Raj’s sociological approach to economics also informed his understanding of the land market in India. Standard economic theory proposed that as land prices went up with capitalist development, the rate of returns on agricultural land would fall. This would lead farmers to sell their land and leave agriculture. Following Keynes, Raj argued that the Indian farmer’s calculations of the returns from land are not determined by economic considerations alone, but also by notions of security and prestige.
So, Raj was essentially saying that India could not industrialise in the classical way; industrial growth would depend on how fast the farm sector grew, since people working on farms would ultimately consume what was being produced in the factories. That is why he argued for an agriculture-led development model. This required both increased investment in agriculture and also structural changes in terms of land ownership.
Raj was also a great institution builder. He made the Delhi School of Economics a global name by getting the brightest minds — Sukhamoy Chakravarty, Amartya Sen, Jagdish Bhagwati, to name a few — to teach there.

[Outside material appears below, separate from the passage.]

Computed values

Compound & Space group & Case & Functional & Remark & Result \\
\hline
diamond cubic Si & Fd-3m & C on Si's site next to interstitial N, charge -1 & r²SCAN & such values missed their lab check; one k-point can split like atoms by about 0.3 eV; the frozen core may make Si's shifts 10 to 20% too large & initial-state Si 2p binding-energy shift from the perfect crystal (mean over 2 atoms 3.8 Å from the defect's centre) -0.61 eV; initial-state Si 2p binding-energy shift from the perfect crystal (one atom 4.4 Å from the defect's centre) -0.23 eV; initial-state Si 2p binding-energy shift from the perfect crystal (one atom 4.9 Å from the defect's centre) -0.47 eV; initial-state Si 2p binding-energy shift from the perfect crystal (one atom 5.0 Å from the defect's centre) -0.28 eV \\
4H-SiC & P63mc & B on C's site next to N on C's site, 4H polytype, charge 0, on the C site with 4 Si at 1.89 Å and the C site with 4 Si at 1.88 to 1.90 Å & r²SCAN & such values missed their lab check; the frozen core may make Si's shifts 10 to 20% too large & initial-state Si 2p binding-energy shift from the perfect crystal (one atom 1.1 Å from the defect's centre) -0.09 eV; initial-state Si 2p binding-energy shift from the perfect crystal (one atom 2.1 Å from the defect's centre) 0.69 eV; initial-state Si 2p binding-energy shift from the perfect crystal (mean over 2 atoms 2.5 Å from the defect's centre) -0.72 eV; initial-state Si 2p binding-energy shift from the perfect crystal (mean over 2 atoms 3.0 Å from the defect's centre) 0.69 eV; initial-state Si 2p binding-energy shift from the perfect crystal (one atom 3.3 Å from the defect's centre) -0.66 eV \\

Later, he built the Centre for Development Studies (CDS) in Thiruvananthapuram, where he set up one of India’s best social sciences libraries. The research that came out of CDS has been credited with helping develop the so-called ‘Kerala model’ of human development.
He was also instrumental in setting up India’s best known academic journal, the Economic and Political Weekly. Raj used to write for its previous avatar, the Economic Weekly, and when it shut down, he is believed to have convinced editor Sachin Chaudhuri to revive it under the new moniker. Raj was a founder-trustee of the Sameeksha Trust, which publishes the journal, and remained on its board till his death.
Raj had good relations with those who governed, whether it be Nehru, Indira Gandhi, or EMS Namboodiripad in Kerala. Yet, he never hesitated to criticise government policies when he felt strongly about them. The best known of these is his article criticising the Congress regime’s economic policies at the peak of Emergency. That is why when his friend and teacher, the celebrated economist Joan Robinson, heard that Raj was unwell, she asked his student, the economist Prabhat Patnaik, “Oh, if Raj isn’t well, then who is the moral voice of the country at present?”
Had KN Raj lived, he would have turned 100 on May 13. It is unfortunate that his contribution to development economics in India has been largely forgotten by the mainstream academic system. Perhaps, his centenary year could revive interest in his economic ideas.